▶ _What you are asked to do_
Please write out exactly the lines of the data below from the line holding "plane 27 m_0" through the line holding "m_e* 0.52 m_0", and leave out the rest.
[Opening The data section]
* Zr₃Ga₄ [Cmcm, no. 63]: r²SCAN average Bader volume per Zr atom 16.4 Å3, average Bader volume per Ga atom 20.0 Å3
* Li₂ReH₉ [Cm, no. 8]: r²SCAN m*_h,∥c 3.1 m_0, hole eff. mass (b direction) 7.8 m_0, hole effective mass perpendicular to the bc plane 27 m_0
* LaYS₃ (lanthanum yttrium sulfide) [P2₁/m, no. 11]: r²SCAN m_e* 0.52 m_0
* Ca₈Pd₂Au [Cm, no. 8]: r²SCAN Ca 3d partial density of states at the Fermi level per eV per Ca atom 0.49, Pd 4d partial density of states at the Fermi level per eV per Pd atom 0.072, Au 5d partial density of states at the Fermi level per eV per Au atom 0.034
* MgMnRh₂ [P4/mmm, no. 123]: r²SCAN nearest-neighbour Mg–Rh distance 2.64 angstrom, nearest-neighbour Mn–Rh distance 2.64 angstrom
* Bi₆ScNb₃O₁₈ [P1, no. 1]: r²SCAN B_0 69 GPa
* ScMgPtGa [F4̄3m, no. 216]: HSE06 calculated VBM–CBM gap 0.00 eV
* Sc₃Bi₂Te [Fddd, no. 70]: r2SCAN+rVV10 EFG tensor eigenvalue V_zz for Te -0.64 ×10²¹ V/m², η_Q(Te) 0.12
* Bi₂(AsO₅)(OH) [Cm, no. 8]: HSE06 calculated minimum direct band gap 4.17 eV, calculated band-gap energy (incl. SOC) 3.07 eV, calculated lowest direct bandgap including spin-orbit interaction 3.85 eV
* Ca₂IrH₅ [I4mm, no. 107]: r²SCAN m_e* 0.65 m_0
* C₁₀H₁₇NO₃ [P2₁, no. 4]: r2SCAN+rVV10 EFG tensor eigenvalue V_zz for N -10.0 ×10²¹ V/m², η_Q(N) 0.05, N quadrupolar coupling magnitude 4.94 MHz, highest-frequency N NQR line 3.77 MHz
* Y4Rh2Pt [R-3m]: r²SCAN ε_1 at 633 nm -2.7, Im(ε) at 633 nm 19
* Tl2Cr2US6 [C2/m]: r²SCAN Cr-site μ_spin magnitude (incl. SOC) 2.83 Bohr magnetons, U-site μ_spin magnitude (incl. SOC) 1.74 Bohr magnetons
* V₂AuAl [P4/mmm, no. 123]: r²SCAN interband imaginary permittivity ε″ at 0.5 eV 37, interband imaginary permittivity ε″ at 0.75 eV 24, interband imaginary permittivity ε″ at 1 eV 14, interband imaginary permittivity ε″ at 1.25 eV 19, interband imaginary permittivity ε″ at 1.5 eV 18, interband imaginary permittivity ε″ at 2 eV 19
* Mg₅AgAu₆ [Immm, no. 71]: r²SCAN average Bader volume per Mg atom 5.6 Å3, average Bader volume per Ag atom 17.4 Å3, average Bader volume per Au atom 27.3 Å3
* AuGa₅Te₈ [C2, no. 5]: r2SCAN+rVV10 shifted to the HSE06 gap n at 589 nm along the indicatrix axis 41° from the crystallographic c axis 3.75, refractive index at 589 nm in a direction 41° from the a axis 3.90, refractive index along the b axis at 589 nm 4.08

Computed values

* YRhGa3Ge (Cmcm): r²SCAN volume 17.8 Å³/atom
* Ta2Fe3Ge (R-3m): r²SCAN volume 13.7 Å³/atom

Q: What does EAM (force field) give for CoCuAl5 (Cm) (+0.5% biaxial strain in the (010) plane)?
A: The mean atomic volume is 15.3 Å3/atom.

Task: estimate the MACE-MPA-0 (machine-learned potential) result for tetragonal NaHgP (No. 129).
Answer: Hill-averaged shear modulus G_H 5.11 GPa, Young's modulus E in the Hill approximation 14.70 GPa, C11 40.35 GPa, C12 37.95 GPa, C13 36.30 GPa and C33 62.05 GPa

Q: What does DFT-PBE give for orthorhombic CdZn5O6 (No. 25) (+2.4% (001) biaxial strain, out-of-plane dimension fixed)?
A: The CBM effective mass is 0.07 mₑ.

Q: What does DFT-r2SCAN give for rhombohedral LaScB2Se6 (No. 148)?
A: The ΔH_f is -1.06 eV atom⁻¹.

Task: estimate the rVV10 result for WMoS2Te2 (P-6m2) (-1.6% biaxial strain in the (0001) plane) (remark: without LO-TO splitting).
Answer: highest optical phonon frequency at Γ 417 cm⁻¹

Task: estimate the DFT-PBE result for TaNbVN3 (P3m1) (+1.2% biaxial strain in the (0001) plane).
Answer: (0001) out-of-plane strain -0.383 %

Q: What does PBE0 give for tetragonal Sr2ZrTiO6 (No. 87) ((110) biaxial strain, ε = +3%)?
A: The theoretical bandgap is 4.80 eV.

Q: What does DFT-PBEsol give for MgPbAl4O8 (F-43m)?
A: The Hill-averaged shear modulus G_H is 45.59 GPa, the Young's modulus E in the Hill approximation is 125.6 GPa, the C11 is 224.8 GPa, the C12 is 143.9 GPa and the C44 is 49.38 GPa.

In experiments on ZrO (Fm-3m), the volume is 12.33 Å³/atom (diffraction).
Task: estimate the MACE-MPA-0 (machine-learned potential) result for rock-salt ZrO (Fm-3m).
Answer: mean atomic volume 12.6 Å3/atom

Task: estimate the HSE06@PBE result for trigonal AlInGa2O6 (No. 164) ((10-10) biaxial strain, ε = +0.75%).
Answer: theoretical bandgap 3.46 eV

Q: What does DFT (LDA) give for PbCdSe2 (P4/mmm) (at 1.5 GPa)?
A: The DOS near E_F (about ±0.2 eV) is 0.180 states/eV per atom and the mean carrier speed at the Fermi energy is 6.232 10⁵ m/s.

Q: What does DFT (LDA) give for VNbN2 (P3m1) (at 10 GPa)?
A: The DOS near E_F (about ±0.4 eV) is 0.556 states/eV per atom.

Q: What does HSE06@PBE give for orthorhombic Bi4O4TeSe (No. 65) (under uniaxial strain of +2% in the [010] direction)?
A: The theoretical bandgap is 0.69 eV.

Task: estimate the DFT-PBEsol result for trigonal In2GaSb3 (No. 156) (+4.5% (10-10) biaxial strain, out-of-plane dimension fixed).
Answer: DOS near E_F (about ±0.2 eV) 0.053 states/eV per atom, strain energy E_s 39.08 meV per atom and average in-plane stress (σ_xx + σ_yy)/2 (tensile > 0) 3.866 GPa

Experimentally, unstrained GeO2 (P42/mnm) has a volume of 9.23 Å³/atom (diffraction).
Task: estimate the DFT (LDA) result for rutile GeO2 (under uniaxial strain of +1% in the [100] direction).
Answer: mean atomic volume 9.1 Å3/atom

Task: estimate the DFT-PBEsol result for orthorhombic InAlAsP (No. 31) (constrained to the InGaAsP lattice).
Answer: lowest Γ-point phonon frequency excluding acoustic modes (imaginary reported as negative) 61.02 cm⁻¹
[Closing The data section]
▶ _Task answer_
* Li₂ReH₉ [Cm, no. 8]: r²SCAN m*_h,∥c 3.1 m_0, hole eff. mass (b direction) 7.8 m_0, hole effective mass perpendicular to the bc plane 27 m_0
* LaYS₃ (lanthanum yttrium sulfide) [P2₁/m, no. 11]: r²SCAN m_e* 0.52 m_0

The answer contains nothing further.